(WHAT YOU HAVE TO DO):
Using the SafeR-CLIP abstract below, answer these questions, one numbered line each:
1. Toward what do rigid alignment strategies force unsafe concepts?
2. Up to how much zero-shot accuracy does SafeR-CLIP recover over prior methods?
3. How many highly-aligned pairs does the NSFWCaps benchmark contain?

(TEXT PROVIDED):
========================

SafeR-CLIP: Mitigating NSFW Content in Vision-Language Models While Preserving Pre-Trained Knowledge

Adeel Yousaf; Joseph Fioresi; James Beetham; Amrit Singh Bedi; Mubarak Shah

2026 AAAI AAAI 2026

SafeR-CLIP: Mitigating NSFW Content in Vision-Language Models While Preserving Pre-Trained Knowledge

Abstract

Abstract Improving the safety of vision-language models like CLIP via fine-tuning often comes at a steep price, causing significant drops in their generalization performance. We find this trade-off stems from rigid alignment strategies that force unsafe concepts toward single, predefined safe targets, disrupting the model's learned semantic structure. To address this, we propose a proximity-aware approach: redirecting unsafe concepts to their semantically closest safe alternatives to minimize representational change. We introduce SafeR-CLIP, a fine-tuning framework that applies this principle of minimal intervention. SafeR-CLIP successfully reconciles safety and performance, recovering up to 8.0% in zero-shot accuracy over prior methods while maintaining robust safety. To support more rigorous evaluation, we also contribute NSFWCaps, a new benchmark of 1,000 highly-aligned pairs for testing safety under distributional shift. Our work shows that respecting the geometry of pretrained representations is key to achieving safety without sacrificing performance.

========================

(SUPPLIED MATERIAL):
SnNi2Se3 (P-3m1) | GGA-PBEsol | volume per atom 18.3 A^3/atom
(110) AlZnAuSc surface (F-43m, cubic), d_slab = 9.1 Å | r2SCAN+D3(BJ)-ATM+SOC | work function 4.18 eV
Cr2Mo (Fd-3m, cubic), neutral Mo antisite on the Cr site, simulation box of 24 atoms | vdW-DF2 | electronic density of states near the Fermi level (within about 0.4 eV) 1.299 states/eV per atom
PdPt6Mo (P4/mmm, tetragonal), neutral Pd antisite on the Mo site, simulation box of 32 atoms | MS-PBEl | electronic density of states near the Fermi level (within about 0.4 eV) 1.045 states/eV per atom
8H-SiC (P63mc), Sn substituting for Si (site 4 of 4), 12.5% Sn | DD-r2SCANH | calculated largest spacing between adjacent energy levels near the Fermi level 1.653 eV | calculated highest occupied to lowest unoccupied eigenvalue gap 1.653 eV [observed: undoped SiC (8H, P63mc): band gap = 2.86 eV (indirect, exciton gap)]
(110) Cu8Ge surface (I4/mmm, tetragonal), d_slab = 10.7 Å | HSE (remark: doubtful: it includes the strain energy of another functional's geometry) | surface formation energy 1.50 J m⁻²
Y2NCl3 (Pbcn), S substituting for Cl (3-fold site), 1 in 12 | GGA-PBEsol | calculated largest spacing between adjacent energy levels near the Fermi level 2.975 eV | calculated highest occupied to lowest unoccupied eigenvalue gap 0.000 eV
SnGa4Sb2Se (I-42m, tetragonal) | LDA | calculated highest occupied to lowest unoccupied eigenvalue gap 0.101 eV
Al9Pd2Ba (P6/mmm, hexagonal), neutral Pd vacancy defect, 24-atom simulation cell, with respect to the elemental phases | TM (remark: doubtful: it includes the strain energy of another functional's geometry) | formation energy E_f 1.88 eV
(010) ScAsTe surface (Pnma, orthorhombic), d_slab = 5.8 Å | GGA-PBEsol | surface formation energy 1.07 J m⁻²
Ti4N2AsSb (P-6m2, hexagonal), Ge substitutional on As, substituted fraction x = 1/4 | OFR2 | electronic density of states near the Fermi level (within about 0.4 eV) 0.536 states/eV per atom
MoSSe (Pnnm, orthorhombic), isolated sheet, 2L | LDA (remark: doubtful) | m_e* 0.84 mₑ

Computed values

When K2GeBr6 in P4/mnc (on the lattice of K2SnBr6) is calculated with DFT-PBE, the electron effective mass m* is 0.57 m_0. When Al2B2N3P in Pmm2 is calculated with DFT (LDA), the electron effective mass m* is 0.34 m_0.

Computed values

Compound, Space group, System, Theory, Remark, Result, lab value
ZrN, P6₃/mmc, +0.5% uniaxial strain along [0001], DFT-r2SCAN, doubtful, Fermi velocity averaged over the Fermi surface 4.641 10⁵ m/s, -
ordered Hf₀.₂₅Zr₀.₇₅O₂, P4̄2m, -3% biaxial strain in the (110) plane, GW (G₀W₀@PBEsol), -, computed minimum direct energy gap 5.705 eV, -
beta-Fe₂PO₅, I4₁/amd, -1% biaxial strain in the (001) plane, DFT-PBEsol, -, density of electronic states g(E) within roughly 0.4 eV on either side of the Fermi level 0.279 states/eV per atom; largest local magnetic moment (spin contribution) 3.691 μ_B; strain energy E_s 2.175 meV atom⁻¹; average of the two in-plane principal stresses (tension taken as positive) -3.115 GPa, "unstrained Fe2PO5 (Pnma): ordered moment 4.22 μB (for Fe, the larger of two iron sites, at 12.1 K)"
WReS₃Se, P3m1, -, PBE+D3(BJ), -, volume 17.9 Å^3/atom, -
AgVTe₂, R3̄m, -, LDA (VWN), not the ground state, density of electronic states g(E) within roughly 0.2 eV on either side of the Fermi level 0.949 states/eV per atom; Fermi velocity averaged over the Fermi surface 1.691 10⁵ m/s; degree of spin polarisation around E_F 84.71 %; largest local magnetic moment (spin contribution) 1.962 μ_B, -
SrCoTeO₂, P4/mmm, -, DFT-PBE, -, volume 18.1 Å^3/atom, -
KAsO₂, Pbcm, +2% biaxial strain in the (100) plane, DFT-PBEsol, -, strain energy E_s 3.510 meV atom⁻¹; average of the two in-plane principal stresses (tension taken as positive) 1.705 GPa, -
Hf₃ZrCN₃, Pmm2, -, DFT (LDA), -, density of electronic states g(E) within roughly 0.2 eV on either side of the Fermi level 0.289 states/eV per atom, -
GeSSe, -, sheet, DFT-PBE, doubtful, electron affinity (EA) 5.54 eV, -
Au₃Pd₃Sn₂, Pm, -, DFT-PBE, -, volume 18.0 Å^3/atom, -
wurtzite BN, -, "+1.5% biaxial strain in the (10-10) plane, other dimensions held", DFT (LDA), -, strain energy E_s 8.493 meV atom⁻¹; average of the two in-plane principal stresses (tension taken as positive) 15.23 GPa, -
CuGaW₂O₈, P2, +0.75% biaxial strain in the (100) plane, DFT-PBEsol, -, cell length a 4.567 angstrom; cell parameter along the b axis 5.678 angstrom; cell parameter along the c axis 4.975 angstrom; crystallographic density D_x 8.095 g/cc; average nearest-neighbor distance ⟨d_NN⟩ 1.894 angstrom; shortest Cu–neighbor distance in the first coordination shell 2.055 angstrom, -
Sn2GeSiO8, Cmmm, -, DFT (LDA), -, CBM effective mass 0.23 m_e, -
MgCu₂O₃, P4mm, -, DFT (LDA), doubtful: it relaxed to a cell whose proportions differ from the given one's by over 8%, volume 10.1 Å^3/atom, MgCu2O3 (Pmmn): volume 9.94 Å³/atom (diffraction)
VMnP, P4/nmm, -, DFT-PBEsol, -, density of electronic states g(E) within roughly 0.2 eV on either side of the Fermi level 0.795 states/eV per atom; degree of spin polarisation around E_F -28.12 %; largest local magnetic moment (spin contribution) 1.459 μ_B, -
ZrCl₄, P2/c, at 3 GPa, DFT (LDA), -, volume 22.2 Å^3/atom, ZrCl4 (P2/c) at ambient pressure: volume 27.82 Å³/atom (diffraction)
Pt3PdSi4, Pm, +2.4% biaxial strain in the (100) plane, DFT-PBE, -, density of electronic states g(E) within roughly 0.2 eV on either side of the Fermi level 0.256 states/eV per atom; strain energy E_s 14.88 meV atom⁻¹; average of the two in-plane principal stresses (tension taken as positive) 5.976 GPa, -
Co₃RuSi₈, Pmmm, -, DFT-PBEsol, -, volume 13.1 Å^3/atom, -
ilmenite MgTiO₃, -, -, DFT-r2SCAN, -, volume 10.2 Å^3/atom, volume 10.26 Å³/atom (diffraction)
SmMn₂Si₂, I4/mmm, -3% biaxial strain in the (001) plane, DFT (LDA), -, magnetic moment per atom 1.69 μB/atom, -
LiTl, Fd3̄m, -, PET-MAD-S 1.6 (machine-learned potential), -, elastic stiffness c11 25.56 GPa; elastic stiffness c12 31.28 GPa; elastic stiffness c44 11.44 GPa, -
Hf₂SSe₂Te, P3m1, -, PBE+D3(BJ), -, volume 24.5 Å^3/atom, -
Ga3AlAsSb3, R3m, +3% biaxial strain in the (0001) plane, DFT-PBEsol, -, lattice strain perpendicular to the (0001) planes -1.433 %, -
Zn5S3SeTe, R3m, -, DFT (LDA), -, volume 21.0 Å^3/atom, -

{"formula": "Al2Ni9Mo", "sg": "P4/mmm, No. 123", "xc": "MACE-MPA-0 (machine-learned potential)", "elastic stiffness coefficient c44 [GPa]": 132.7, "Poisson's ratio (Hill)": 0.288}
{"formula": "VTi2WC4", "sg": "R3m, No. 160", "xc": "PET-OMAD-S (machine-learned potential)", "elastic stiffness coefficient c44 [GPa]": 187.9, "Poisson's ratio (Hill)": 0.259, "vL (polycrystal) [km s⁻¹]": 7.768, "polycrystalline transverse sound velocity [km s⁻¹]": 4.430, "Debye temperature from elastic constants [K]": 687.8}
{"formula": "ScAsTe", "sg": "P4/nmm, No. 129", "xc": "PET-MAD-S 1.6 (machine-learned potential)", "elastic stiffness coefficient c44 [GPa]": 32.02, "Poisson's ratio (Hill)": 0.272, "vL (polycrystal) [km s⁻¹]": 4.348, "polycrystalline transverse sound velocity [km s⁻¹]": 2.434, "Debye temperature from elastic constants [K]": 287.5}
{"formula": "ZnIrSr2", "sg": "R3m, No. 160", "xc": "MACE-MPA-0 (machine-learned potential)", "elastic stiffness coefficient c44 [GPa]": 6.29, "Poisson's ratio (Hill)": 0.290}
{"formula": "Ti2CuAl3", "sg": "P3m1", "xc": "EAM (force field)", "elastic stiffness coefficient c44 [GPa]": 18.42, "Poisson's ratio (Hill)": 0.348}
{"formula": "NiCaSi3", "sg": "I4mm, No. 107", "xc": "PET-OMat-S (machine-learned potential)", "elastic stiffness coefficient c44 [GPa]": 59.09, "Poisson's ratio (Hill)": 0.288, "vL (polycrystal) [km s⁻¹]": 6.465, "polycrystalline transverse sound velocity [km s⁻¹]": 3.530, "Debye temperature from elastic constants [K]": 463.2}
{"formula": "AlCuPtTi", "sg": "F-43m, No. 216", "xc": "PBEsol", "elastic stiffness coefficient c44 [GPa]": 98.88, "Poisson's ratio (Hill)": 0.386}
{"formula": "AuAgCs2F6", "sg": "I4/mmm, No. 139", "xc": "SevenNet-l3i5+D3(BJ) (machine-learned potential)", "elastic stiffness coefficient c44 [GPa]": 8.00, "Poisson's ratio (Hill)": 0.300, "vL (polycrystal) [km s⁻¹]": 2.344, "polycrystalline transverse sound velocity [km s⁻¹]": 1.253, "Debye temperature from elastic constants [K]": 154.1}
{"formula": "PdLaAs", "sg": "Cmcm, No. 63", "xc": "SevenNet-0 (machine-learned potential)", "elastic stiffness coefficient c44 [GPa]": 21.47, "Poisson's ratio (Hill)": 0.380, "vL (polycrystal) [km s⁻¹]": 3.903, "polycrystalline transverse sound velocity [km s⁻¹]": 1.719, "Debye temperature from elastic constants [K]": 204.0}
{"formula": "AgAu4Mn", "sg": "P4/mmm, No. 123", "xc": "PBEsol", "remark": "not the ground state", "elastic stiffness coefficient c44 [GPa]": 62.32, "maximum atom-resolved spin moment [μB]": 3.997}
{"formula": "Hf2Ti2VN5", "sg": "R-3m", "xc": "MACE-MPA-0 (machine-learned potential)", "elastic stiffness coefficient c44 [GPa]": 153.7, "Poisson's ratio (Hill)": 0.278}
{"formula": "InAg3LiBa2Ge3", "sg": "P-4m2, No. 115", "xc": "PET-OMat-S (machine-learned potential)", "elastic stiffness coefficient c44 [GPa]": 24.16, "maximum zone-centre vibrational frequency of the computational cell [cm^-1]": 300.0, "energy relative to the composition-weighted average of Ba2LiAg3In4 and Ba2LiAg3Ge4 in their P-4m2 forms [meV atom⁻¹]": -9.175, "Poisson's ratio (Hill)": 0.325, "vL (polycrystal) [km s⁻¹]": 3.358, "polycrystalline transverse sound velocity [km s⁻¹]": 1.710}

========================

(RESULT):
1. Single, predefined safe targets.
2. Up to 8.0%.
3. 1,000.